Saudi Minister of Energy Prince Abdulaziz bin Salman bin Abdulaziz. Reuters file photo
Saudi Minister of Energy Prince Abdulaziz bin Salman bin Abdulaziz. Reuters file photo

Minister of Energy Prince Abdulaziz bin Salman bin Abdulaziz announced that the Saudi Arabian Oil Company -Saudi Aramco- has discovered fourteen Arabian oil and natural gas fields and reservoirs in Eastern Region and the Empty Quarter.
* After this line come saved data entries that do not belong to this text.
Formula & Symmetry & System & Functional & Computed E_g [eV] & measured \\
\hline
Nb2VAlO8 & #8 & alternating spin-up and spin-down (110) planes & HSE06 & 2.99 & - \\
CdZnMg4O6 & #5 & uniaxial strain ε = +1% along [010] & HSE06 & 3.65 & - \\
PdCaAs & #187 & - & AM05 & 0.00 & - \\
tetragonal CaTiO3 & I4/mcm & - & r²SCAN & 2.74 & CaTiO3 (Pnma): band gap 3.6 eV (approximate) \\
Cu7Ni5 & #156 & biaxially strained by +2.4% in the (0001) plane & vdW-DF2 & 0.00 & - \\
HfBa2OS3 & #71 & biaxially strained by -1% in the (001) plane & GW (G₀W₀@r2SCAN) & 3.03 & - \\
Cu2Rh3 & #166 & - & WC & 0.00 & - \\
Cs2CuNiCl6 & P-3m1 & - & r2SCAN+SOC & 0.00 & - \\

Computed values

r2SCAN meta-GGA run on ruthenium (Ru) [P6_3/mmc, no. 194], P_Ru at the (10-12) CTB (remark: not checked against measurements; the reference site may not be converged) finished: segregation energy (on the tighter site in the fault plane, negative if bound) = -1.543 eV
HSE06 on r²SCAN geometries run on GaN [P63mc], Te on N's site at the I1 stacking fault on (0001), charge +1 (remark: not checked against measurements) finished: segregation energy (on the site nearest the fault plane, negative if bound, from the side of the polar fault on which the guest's energy is lower) = -0.015 eV, segregation energy (on the lowest site near the fault, negative if bound, from the side of the polar fault on which the guest's energy is lower) = -0.058 eV
r2SCAN meta-GGA run on silicon carbide (SiC) [P6_3mc, no. 186], Tl_Si at a single Shockley stacking fault (1SSF) of type (4,2) on (0001), 6H polytype, Zhdanov notation read towards the Si face, charge state -1 (remark: not checked against measurements) finished: segregation energy (on the site nearest the fault plane, negative if bound, from the side of the polar fault on which the guest's energy is lower) = 0.018 eV, segregation energy (on the lowest site near the fault, negative if bound, from the side of the polar fault on which the guest's energy is lower) = -0.044 eV
r2SCAN meta-GGA run on copper (Cu) [Fm-3m, no. 225], Sc_Cu at the (111) intrinsic stacking fault (remark: not checked against measurements) finished: segregation energy (on the site nearest the fault plane, negative if bound) = -0.049 eV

The discoveries include six fields and two reservoirs of Arabian oil, as well as two fields and four reservoirs of natural gas.
The minister extended his congratulations to Custodian of the Two Holy Mosques King Salman bin Abdulaziz Al Saud and His Royal Highness the Crown Prince and Prime Minister on these discoveries, expressing his wishes for continued growth, development, and prosperity for the Kingdom of Saudi Arabia and its people, SPA reported.
Prince Abdulaziz stated that "Jabu" oil field has been discovered in Eastern Region, following the flow of Arabian Extra Light Oil in "Jabu-1" well at a rate of 800 barrels per day (bpd). "Sayahid "oil field was also discovered, where Arabian Extra Light Oil flowed in "Sayahid-2" well at a rate of 630 bpd. Additionally, "Ayfan" oil field was discovered, where Arabian Extra Light Oil in "Ayfan-2" well flowed at a rate of 2,840 bpd, with 0.44 million standard cubic feet (MMscf) of associated gas per day. Furthermore, "Jubaila" oil reservoir has been discovered in "Berri" field after Arabian Light Oil flowed in " Berri-907" well at a rate of 520 bpd, associated with 0.2 MMscf of gas per day. In addition, "Unayzah-A" oil reservoir was discovered in "Mazalij" field after the flow of Arabian Super Light Oil in "Mazalij-64" well at a rate of 1,011 bpd, along with 0.92 MMscf of associated gas per day.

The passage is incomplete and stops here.